Eastern Libyan strongman Khalifa Haftar went into a meeting with his UN-backed rival Prime Minister Fayez al Sarraj and other leaders, an Italian official said, ahead of more inclusive roundtable talks.
The main players in the Libya crisis met in Sicily on Tuesday for Italian-sponsored talks aimed at kickstarting a long-stalled political process and triggering elections despite searing enmities in the divided country.
Eastern Libyan strongman Khalifa Haftar arrived in the Sicilian capital of Palermo from his Benghazi stronghold on Monday evening after days of doubts over his crucial presence, but did not attend a working dinner with other leaders.
Egypt’s President Abdel Fattah el Sisi, Russian Prime Minister Dmitry Medvedev, UN envoy Ghassan Salame, European Council President Donald Tusk and French Foreign Minister Jean-Yves Le Drian were also at the Sarraj-Haftar meeting on the conference sidelines, hosted by Italian Prime Minister Giuseppe Conte.
However, Turkey withdrew from the talks with "deep disappointment".
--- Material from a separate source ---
DFT results

Within HSE, a Si dangling bond (backed by three Si, a centre of the Pb family) near the interface of SiO2 on a Si(111) substrate (Si side of interface 2, d = 0.9 Å) (remark: one site in one model; this method failed its lab check) is found to have a +1/0 trap level above the silicon valence band edge of 0.10 eV, a CTL (+1/0) depth below the Si CBM of 1.03 eV, a (+1/0) charge transition level above the VBM of amorphous SiO2 of 3.74 eV, a (+1/0) charge transition level below the CBM of amorphous SiO2 of 3.73 eV, a 0/-1 trap level above the silicon valence band edge of 0.95 eV and a CTL (0/-1) depth below the Si CBM of 0.18 eV.
Within HISS, interstitial H near the interface of ZrO2/SiO2 on Si(001) (6.5 Å into the Si from interface 1, the upper (001) face of Si against SiO2, bonded to 2 Si at charge +1, bonded to 1 Si at charge -1) (remark: one site in one model; a metastable level in HSE06; its depth differs with its charge; the same calculation in HSE06 missed its lab check) is found to have a +1/0 trap level above the silicon valence band edge of 1.17 eV.
a missing Si atom close to the Si3N4/Si(001) heterointerface (d = 1.1 Å into Si from interface 2, site coordinated by 2 N and 2 Si atoms) was studied in r²SCAN (remark: one site in one model; a metastable level in HSE06; includes a wider rearrangement of the stack; the same calculation in HSE06 missed its lab check), where its 0/-1 trap level above the silicon valence band edge equals 0.21 eV.
Within TASK, an O vacancy with added H near the Si4O5N2/Si(001) interface (0.3 Å into the a-Si4O5N2 from interface 1) (remark: one site in one model; the same calculation in HSE06 missed its lab check) is found to have a +1/0 trap level above the silicon valence band edge of 0.50 eV.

"Any meeting which excludes Turkey would prove to be counter-productive for the solution of this problem,” Turkish Vice President Fuat Oktay told reporters.
Italian Prime Minister Giuseppe Conte regretted Turkey’s withdrawal from the talks.
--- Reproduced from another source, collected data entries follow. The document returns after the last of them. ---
Simulation summary

1. SnGaMg6 (#123): DFT-r2SCAN plasma frequency 6.99 eV, rms Fermi velocity 10.7 ×10⁵ m/s, resistivity times mean free path 11.1 ×10⁻¹⁶ Ω m², lowest plasma frequency 6.85 eV, highest plasma frequency 7.06 eV, resistivity times mean free path along best axis 11.0 ×10⁻¹⁶ Ω m²
2. Ni2DyGe2 (#139): DFT-r2SCAN plasma frequency 4.94 eV, rms Fermi velocity 4.95 ×10⁵ m/s, resistivity times mean free path 11.1 ×10⁻¹⁶ Ω m², lowest plasma frequency 4.44 eV, highest plasma frequency 5.80 eV, resistivity times mean free path along best axis 9.04 ×10⁻¹⁶ Ω m²
3. Mg5Ca2P3N2 (#139): DFT-r2SCAN plasma frequency 2.07 eV, rms Fermi velocity 2.85 ×10⁵ m/s, resistivity times mean free path 34.0 ×10⁻¹⁶ Ω m², lowest plasma frequency 1.39 eV, highest plasma frequency 2.33 eV, resistivity times mean free path along best axis 27.0 ×10⁻¹⁶ Ω m²
4. RhCo2V (#123): DFT-r2SCAN plasma frequency 4.36 eV, rms Fermi velocity 3.91 ×10⁵ m/s, resistivity times mean free path 11.4 ×10⁻¹⁶ Ω m², lowest plasma frequency 4.12 eV, highest plasma frequency 4.79 eV, resistivity times mean free path along best axis 8.75 ×10⁻¹⁶ Ω m²
5. Pt2YLa2 (#127): DFT-r2SCAN plasma frequency 2.82 eV, rms Fermi velocity 2.63 ×10⁵ m/s, resistivity times mean free path 18.2 ×10⁻¹⁶ Ω m², lowest plasma frequency 2.77 eV, highest plasma frequency 2.92 eV, resistivity times mean free path along best axis 17.8 ×10⁻¹⁶ Ω m²
6. Ca2Mg3Ga4 (Cmce): DFT-r2SCAN plasma frequency 3.63 eV, rms Fermi velocity 5.39 ×10⁵ m/s, resistivity times mean free path 21.7 ×10⁻¹⁶ Ω m², lowest plasma frequency 2.68 eV, highest plasma frequency 4.69 eV, resistivity times mean free path along best axis 14.6 ×10⁻¹⁶ Ω m²
7. Fe4Co3 (I4/mmm): DFT-r2SCAN plasma frequency 6.59 eV, rms Fermi velocity 7.29 ×10⁵ m/s, resistivity times mean free path 10.6 ×10⁻¹⁶ Ω m², lowest plasma frequency 6.38 eV, highest plasma frequency 6.69 eV, resistivity times mean free path along best axis 9.75 ×10⁻¹⁶ Ω m²
8. NiCaSi (#14): DFT-r2SCAN plasma frequency 2.58 eV, rms Fermi velocity 4.06 ×10⁵ m/s, resistivity times mean free path 31.7 ×10⁻¹⁶ Ω m², lowest plasma frequency 2.01 eV, highest plasma frequency 2.83 eV, resistivity times mean free path along best axis 25.4 ×10⁻¹⁶ Ω m²
9. Cu2ScY (#38): DFT-r2SCAN plasma frequency 3.52 eV, rms Fermi velocity 3.26 ×10⁵ m/s, resistivity times mean free path 13.8 ×10⁻¹⁶ Ω m², lowest plasma frequency 3.12 eV, highest plasma frequency 3.92 eV, resistivity times mean free path along best axis 11.1 ×10⁻¹⁶ Ω m²
10. Sn2LaLi (#63): DFT-r2SCAN plasma frequency 3.20 eV, rms Fermi velocity 6.32 ×10⁵ m/s, resistivity times mean free path 32.8 ×10⁻¹⁶ Ω m², lowest plasma frequency 1.72 eV, highest plasma frequency 3.79 eV, resistivity times mean free path along best axis 25.1 ×10⁻¹⁶ Ω m²
11. SrPt2B (P6222): DFT-r2SCAN plasma frequency 3.01 eV, rms Fermi velocity 3.44 ×10⁵ m/s, resistivity times mean free path 20.7 ×10⁻¹⁶ Ω m², lowest plasma frequency 2.26 eV, highest plasma frequency 4.12 eV, resistivity times mean free path along best axis 12.1 ×10⁻¹⁶ Ω m²
12. Sn2Pt4Ba (#140): DFT-r2SCAN plasma frequency 4.11 eV, rms Fermi velocity 5.61 ×10⁵ m/s, resistivity times mean free path 17.5 ×10⁻¹⁶ Ω m², lowest plasma frequency 3.54 eV, highest plasma frequency 5.07 eV, resistivity times mean free path along best axis 11.5 ×10⁻¹⁶ Ω m²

“I feel sorry that Turkey’s Vice President Fuat Oktay left the conference. I read his remarks and I didn’t see anything negative about Italy. We must admit that there may be special sensitivities in such decisions,” Conte told media after the event in a news conference.
Italy is the latest country aiming to bring Libya’s disparate and often warring factions together after a Paris summit in May saw the Tripoli-based Government of National Accord (GNA) and Haftar agree to hold national polls on December 10 — a date which has fallen by the wayside.
Acknowledging the chaotic political situation since late Libyan leader Muammar Gaddafi was deposed in 2011, the United Nations last week conceded elections will not be viable at least before the spring of 2019.
Haftar, whose forces control all of northeastern Libya, refuses to sit down at the same table as the Islamist leaders he fiercely opposes, militarily and ideologically.
“Haftar is being difficult as he has done several times in the past,” said Paris-based Libya specialist Jalel Harchaoui.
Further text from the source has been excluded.